Reading Light is blowing bulbs

Westwind

Well-known member
Had a bulb blow in one of the living room reading lights, replaced the bulb with one that has been rarely used and within minutes that one blew! Looked at the light fixture and didn't see anything that didn't look right. Wondering if anyone has experienced this problem and what you might have done about it. I don't want to keep putting light bulbs into the fixture and have them blow. I'll go broke buying new ones. :rolleyes:
 

traveler44

Well-known member
Re: Reading Light

Which lights are those you are talking about, the ones behind the chairs or the ones over the couch? I know that when i changed one over the couch that it is a halogen so I was very careful not to touch it with my fingers. I handled it with a piece of a paper towel. Tom
 

Westwind

Well-known member
Re: Reading Light

Rick-Debbie Where did you get your LED blubs? I want to switch the two reading lights in back of the recliners to LEDs. With the 1383 bulbs they get hot to touch.
 

caissiel

Senior Member
Re: Reading Light

I bought 194s for 7 times cheaper so check around. It would cost a fortune to switch.

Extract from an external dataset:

DFT results

With r²SCAN, we obtain for monoclinic lithium actinium ruthenium oxide (LiAc2RuO6) (space group No. 12) a field gradient Vzz (Li) of 0.038 ×10²¹ V/m², a field gradient's asymmetry (Li) of 0.55, a quadrupole coupling size (Li) of 0.037 MHz, a highest NQR line (Li) of 0.020 MHz, a field gradient Vzz (Ac) of -11.7 ×10²¹ V/m² and a field gradient's asymmetry (Ac) of 0.96. With r²SCAN, we obtain for orthorhombic NaH2PO4·2H2O (space group No. 19) a field gradient Vzz (Na) of 0.52 ×10²¹ V/m², a field gradient's asymmetry (Na) of 0.34, a quadrupole coupling size (Na) of 1.31 MHz, a highest NQR line (Na) of 0.666 MHz, a field gradient Vzz (P) of -3.93 ×10²¹ V/m² and a field gradient's asymmetry (P) of 0.91. Calculations on Mg3Pd2AuGa3 (space group P-62m) with r²SCAN yield a field gradient Vzz (Mg) of -0.76 ×10²¹ V/m², a field gradient's asymmetry (Mg) of 0.08, a quadrupole coupling size (Mg) of 3.66 MHz, a highest NQR line (Mg) of 1.10 MHz, a field gradient Vzz (Pd) of 2.61 ×10²¹ V/m² and a field gradient's asymmetry (Pd) of 0.00. With r²SCAN+rVV10, we obtain for CsTlHg2Se4 (space group I222) a field gradient Vzz (Cs) of 4.58 ×10²¹ V/m², a field gradient's asymmetry (Cs) of 0.21, a quadrupole coupling size (Cs) of 0.380 MHz, a highest NQR line (Cs) of 0.081 MHz, a field gradient Vzz (Tl) of -2.75 ×10²¹ V/m² and a field gradient's asymmetry (Tl) of 0.90. With r²SCAN+rVV10, we obtain for triclinic In2Ba2Sb2P (space group No. 2) a field gradient Vzz (Ba) of -3.66 ×10²¹ V/m², a field gradient's asymmetry (Ba) of 0.96, a quadrupole coupling size (Ba) of 20.9 MHz, a highest NQR line (Ba) of 11.9 MHz, a field gradient Vzz (In) of 5.81 ×10²¹ V/m² and a field gradient's asymmetry (In) of 0.18. With r²SCAN, we obtain for rhombohedral sodium copper fluoride (NaCuF2) (space group No. 166) a field gradient Vzz (Na) of -0.039 ×10²¹ V/m², a field gradient's asymmetry (Na) of 0.00, a quadrupole coupling size (Na) of 0.098 MHz, a highest NQR line (Na) of 0.049 MHz, a field gradient Vzz (Cu) of -5.28 ×10²¹ V/m² and a field gradient's asymmetry (Cu) of 0.00. Calculations on trigonal cesium silver lead bromide (Cs3AgPb2Br9) (space group No. 164) with r²SCAN+rVV10 yield a field gradient Vzz (Ag) of 0.41 ×10²¹ V/m², a field gradient's asymmetry (Ag) of 0.00, a field gradient Vzz (Pb) of 0.69 ×10²¹ V/m² and a field gradient's asymmetry (Pb) of 0.00. Calculations on triclinic intermetallic Ag3Zn3Ga (space group No. 2) with r²SCAN yield a field gradient Vzz (Ga) of -4.75 ×10²¹ V/m², a field gradient's asymmetry (Ga) of 0.97, a quadrupole coupling size (Ga) of 19.6 MHz and a highest NQR line (Ga) of 11.2 MHz. Calculations on rhombohedral barium yttrium tungsten oxide (Ba6Y2W3O18) (space group No. 166) with r²SCAN yield a field gradient Vzz (Y) of 0.98 ×10²¹ V/m² and a field gradient's asymmetry (Y) of 0.00. Calculations on monoclinic cesium sodium zinc hydride (CsNaZnH4) (space group No. 11) with r²SCAN yield a field gradient Vzz (Cs) of 5.60 ×10²¹ V/m², a field gradient's asymmetry (Cs) of 0.73, a quadrupole coupling size (Cs) of 0.464 MHz, a highest NQR line (Cs) of 0.094 MHz, a field gradient Vzz (Na) of -0.43 ×10²¹ V/m² and a field gradient's asymmetry (Na) of 0.72. Calculations on CaRh2IrGa4 (space group R-3m) with r²SCAN yield a field gradient Vzz (Ca) of 0.01 ×10²¹ V/m², a field gradient Vzz (Rh) of -1.14 ×10²¹ V/m² and a field gradient's asymmetry (Rh) of 0.00. Calculations on orthorhombic intermetallic Sc2GaBi (space group No. 63) with r²SCAN yield a field gradient Vzz (Ga) of -3.92 ×10²¹ V/m², a field gradient's asymmetry (Ga) of 0.91, a quadrupole coupling size (Ga) of 16.2 MHz, a highest NQR line (Ga) of 9.16 MHz, a field gradient Vzz (Bi) of 2.21 ×10²¹ V/m² and a field gradient's asymmetry (Bi) of 0.16.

Sent from my SPH-M910 using Tapatalk 2
 

JohnDar

Prolifically Gabby Member
Reading Light

Laurent is right. There are sellers on EBay that have the same items as super bright for a fraction of the cost.
 

sjs731

Well-known member
Reading Light

I got all our LEDs off eBay with the exception of the eyeball lights over the bed. I even changed the marker lights on the outside and spent around $300 total and that is because the two eyeball lights were about $22 each.


Steve and Carrie
HOC #2252
Sent from my iPhone using Tapatalk
 

TeJay

Well-known member
Re: Reading Light

Westwind,
My guess you just got another bulb that was defective or marked incorrectly the next thing I would do is measure the voltage at the socket. I don't really know what might cause the voltage to be other than 12 V's but check it anyway. If the voltage is less than 12-V's that won't cause the filament to burn out. The filament is a resistance which is why it glows. If for some reason the filament was bumped and the filament became shorter then that would cause it to blow. There would be to much current for the resistance. There's nothing in the socket that can break which would cause a bulb to burn out so quickly. You either have 12-V's at the socket or not. If the hot lead becomes grounded before going through the bulb filament it would blow a fuse.
JMTCW
TeJay
 

Westwind

Well-known member
Re: Reading Light

Tejay - Thought I would live dangerously and I took another of the small flood type reading light bulbs off a light over the couch and switched it and its been two nights without a problem so it must have been the bulbs. I'm looking for a LED replacement but everything I've found to date are expensive so I'm going to keep looking and might get some 1383 filaments to replace the empty couch fixtures. They are cheap enough to put up with the heat.